EXERCISE BRIEF
Search the entries for the line containing "When TlMo3Te3 (P63/m)". Repeat it, then every line after it, exactly through the final line.

SUPPLIED RECORDS
First-principles data

With PET-OMat-S (machine-learned potential), we obtain for VWIrPt (Pmmm) a bulk modulus of 285 GPa.
Calculations on InAl2P2As (P3m1) with PET-MAD-S 1.6 (machine-learned potential) yield a bulk modulus of 70 GPa.
With MACE-MPA-0 (machine-learned potential), we obtain for CuGaLa2Sb (P4/mmm, tetragonal) a bulk modulus of 48 GPa.
Calculations on Mo2NbP4Ta (Amm2, orthorhombic) with PET-OMat-S (machine-learned potential) yield a bulk modulus of 195 GPa.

When Ruddlesden-Popper K3Mn2F7 is calculated with r²SCAN, the r2SCAN saturation magnetization μ_0M_s is 0.00 T.
We ran r2SCAN+rVV10 on NiGa2S4 (P-3m1) and found that its largest atom-resolved magnetic moment is 1.41 μB, its μ0M is 0.00 T and its lowest energy among non-FM spin configurations, referenced to FM is -10 meV per magnetic atom.
We ran r2SCAN+rVV10 on K2TlSbTe4 (I-42m) and found that its mean atomic volume is 36.2 Å^3/atom.
When Zr3N4 (P63/m) is calculated with GGA-PBE, the theoretical energy gap is 2.13 eV. Experimentally, Zr3N4 (cubic Th3P4 type, I-43d) has a band gap of 1.6 eV (direct; spectroscopy combined with theory, soft X-ray spectroscopy).
When TlMo3Te3 (P63/m) is calculated with r²SCAN, the mean atomic volume is 26.7 Å^3/atom. In the lab, it shows a volume of 25.20 Å³/atom (diffraction).
When CsLu3As2Se2 (R-3m) is calculated with r²SCAN, the crystallographic density Dx is 7.46 g cm⁻³, the E_hull (compound itself excluded from the hull) is 12 meV per atom and the atomisation energy per atom is 4.87 eV/atom.
We ran r2SCAN+U+rVV10 on NiFeBr4 (P21) and found that its largest altermagnetic splitting between spin-up and spin-down bands is 0.18 eV, its average altermagnetic (AM) splitting of opposite-spin bands is 0.010 eV and its stabilization energy of the best altermagnetic state over the best non-altermagnetic state is 0.9 meV per magnetic atom.
We ran r²SCAN on Sr3MnS5 (P63/m) and found that its net magnetization is 0.00 Bohr magnetons per atom.
When FeF2 (P2/m) is calculated with r2SCAN+U, the net magnetization is 0.44 Bohr magnetons per atom. When FeF2 (amorphous) is measured, the saturation moment per atom is 1.3 μB (film, approximate; saturated at high field, below 21 K, magnetization).
We ran r2SCAN+rVV10 on Cs2RhS2 (Ibam) and found that its crystallographic density Dx is 4.66 g cm⁻³, its atomisation energy per atom is 3.55 eV/atom and its electronic density of states at the Fermi level N(EF) is 0.273 per eV per atom.
We ran r²SCAN on NaRuIrO6 (P312) and found that its theoretical energy gap is 0.45 eV.
We ran r²SCAN on Ni2SbTe (P-6m2) and found that its net magnetization is 0.00 Bohr magnetons per atom.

SOLUTION TO THE EXERCISE
When TlMo3Te3 (P63/m) is calculated with r²SCAN, the mean atomic volume is 26.7 Å^3/atom. In the lab, it shows a volume of 25.20 Å³/atom (diffraction).
When CsLu3As2Se2 (R-3m) is calculated with r²SCAN, the crystallographic density Dx is 7.46 g cm⁻³, the E_hull (compound itself excluded from the hull) is 12 meV per atom and the atomisation energy per atom is 4.87 eV/atom.
We ran r2SCAN+U+rVV10 on NiFeBr4 (P21) and found that its largest altermagnetic splitting between spin-up and spin-down bands is 0.18 eV, its average altermagnetic (AM) splitting of opposite-spin bands is 0.010 eV and its stabilization energy of the best altermagnetic state over the best non-altermagnetic state is 0.9 meV per magnetic atom.
We ran r²SCAN on Sr3MnS5 (P63/m) and found that its net magnetization is 0.00 Bohr magnetons per atom.
When FeF2 (P2/m) is calculated with r2SCAN+U, the net magnetization is 0.44 Bohr magnetons per atom. When FeF2 (amorphous) is measured, the saturation moment per atom is 1.3 μB (film, approximate; saturated at high field, below 21 K, magnetization).
We ran r2SCAN+rVV10 on Cs2RhS2 (Ibam) and found that its crystallographic density Dx is 4.66 g cm⁻³, its atomisation energy per atom is 3.55 eV/atom and its electronic density of states at the Fermi level N(EF) is 0.273 per eV per atom.
We ran r²SCAN on NaRuIrO6 (P312) and found that its theoretical energy gap is 0.45 eV.
We ran r²SCAN on Ni2SbTe (P-6m2) and found that its net magnetization is 0.00 Bohr magnetons per atom.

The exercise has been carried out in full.